YanYau wrote: Suppose $ABCD$ is a cyclic quadrilateral. Extend $DA$ and $DC$ to $P$ and $Q$ respectively such that $AP=BC$ and $CQ=AB$. Let $M$ be the midpoint of $PQ$. Show that $MA\perp MC$. From medians formula we need to prove $MA^2+MC^2=AC^2$.

ayan.nmath wrote: Solution: We flip $\Delta ABC$. Note that this preserve all the properties of the configuration. We use complex numbers to prove $\angle AMC=\pi/2$. Lowercase letters will denote the corresponding uppercase letter points in the configuration, let the cyclic quadrilateral $ABCD$ lie on the unit circle. Then since $d,c,q$ are collinear we have, \[\frac{d-c}{q-c}=\frac{\bar{d}-\bar{c}}{\bar{q}-\bar{c}}\implies \bar{q}=\frac{c-q+d}{cd}\]Again since $BC=CQ$, \[|b-c|=|c-q|\implies (c-b)(\frac{1}{c}-\frac{1}{b})=(\frac{1}{c}-\frac{c-q+d}{cd})(c-q)\]\[\implies q=\pm\frac{\sqrt{d}(b-a)}{\sqrt{b}}+c\]Similarly, \[p=\pm\frac{\sqrt{d}(b-a)}{\sqrt{b}}+a\]We can rotate the quadrilateral, so WLOG we can assume $b=1$. It can be seen that exactly one of them is $+$ and the other has $-$ sign. WLOG assume $p$ has $+$ sign. Therefore, \[m=\frac{p+q}{2}=\frac{\sqrt{d}(a-c)+c+a}{2}\]Let $\delta=\frac{2a-2m}{2c-2m}$, we wish to show $\delta+\bar{\delta}=0$. Now, \[\delta=\frac{2a+\sqrt{d}(c-a)-c-a}{2c+\sqrt{d}(c-a)-c-a}=\frac{(c-a)(\sqrt{d}-1)}{(c-a)(\sqrt{d}+1)}=\frac{\sqrt{d}-1}{\sqrt{d}+1}\]Hence, \[\bar{\delta}=\frac{\frac{1}{\sqrt{d}}-1}{\frac{1}{\sqrt{d}}+1}=\frac{1-\sqrt{d}}{1+\sqrt{d}}\]Thus, $\delta+\bar{\delta}=0$. And we are done. $\blacksquare$ Remark: I am a beginner in complex bashing, so... Good evening! We have BC = AP , not BC = CQ ! Although it is not a dammage for the whole idea!

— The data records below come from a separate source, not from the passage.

Simulation summary

Formula & Space group & Case & Functional & Remark & Result \\
\hline
beta-cristobalite SiO2 & I-42d & substitutional Fe impurity at the Si site, 1 in 8 & DFT-HSE06 & - & lattice constant a 5.087 Å; c-axis lattice parameter 7.175 Å; average distance from the impurity site to the 4 nearest atoms 1.753 Å; relative variation of the volume per atom 0.676 % \\
TiTa4NbC6 & Pmm2 & substitutional Sc impurity at the Ti site, 1 in 4 & DFT-r2SCAN & - & lattice constant a 3.150 Å; b-axis lattice constant 4.457 Å; c-axis lattice parameter 9.446 Å; average distance from the impurity site to the 6 nearest atoms 2.260 Å; relative variation of the volume per atom 0.624 % \\
Ru2PtAl3 & Cmmm & substitutional Ni impurity at the Al site (14-fold site), 1 in 12 & DFT-r2SCAN & - & lattice constant a 4.188 Å; b-axis lattice constant 12.58 Å; c-axis lattice parameter 3.048 Å; average distance from the impurity site to the 14 nearest atoms 2.745 Å; relative variation of the volume per atom -0.708 % \\
PbSi3C2Ge2 & Fmm2 & - & DFT-r2SCAN & doubtful: the k-mesh, or the interpolation on it, may be too coarse & lattice constant a 6.461 Å; b-axis lattice constant 7.879 Å \\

@above Umm... Actually it is "Good night" for me . I wrote "We flip $\triangle ABC$" in the very first line of my proof, so I think it should be fine.

ayan.nmath wrote: @above Umm... Actually it is "Good night" for me . I wrote "We flip $\triangle ABC$" in the very first line of my proof, so I think it should be fine. Sorry, but I don't understand the term "flip" ! Im a beginner too, more than you!

Make a trapezoids $ABCP_{1}$ and $ABCQ_{1}$ such that $AP=BC=AP_{1}$ and $CQ=AB=CQ_{1}$.Let $CP_{1}\cap AQ_{1}=N$ then $180-\angle ADC=\angle ABC=\angle ANC=\angle P_{1}NQ_{1}$ wich gives $\angle AP_{1}N=\angle AP_{1}=\angle ADCC=\angle ADC=\angle P_{1}NA$ so $P_{1}A=AN=AP$ and similarly $NQ_{1}=NC=CQ$.Now $$\angle PDQ+\angle DPN+\angle DQN=\angle PNQ...(1)$$but $\angle PDQ=180-\angle ABC=180-\angle ANC=180-(\angle ANP+\angle PNQ+\angle CNQ)=180-(\angle DPN+\angle PNQ+\angle DQN )$ and replacing in $(1)$ gives $180 =2\angle PNQ$ so $\angle PNQ=90$ and so $MN=MP=MQ$ but we proved $PA=AN$ and $CN=CQ$ thus $MA$ bisects $\angle NMP$ and $MC$ bisects $\angle NMQ$ so $\angle AMC=\frac{\angle NMP+\angle NMQ}{2}=90$ as desired.$\blacksquare$

Let $K,N$ be the midpoints of $CA,CP$, then $\triangle ABC\sim \triangle MNK$ with ratio $2$, so $KM=\frac{AC}{2}=KA=KC$ $\implies MA\perp MC$.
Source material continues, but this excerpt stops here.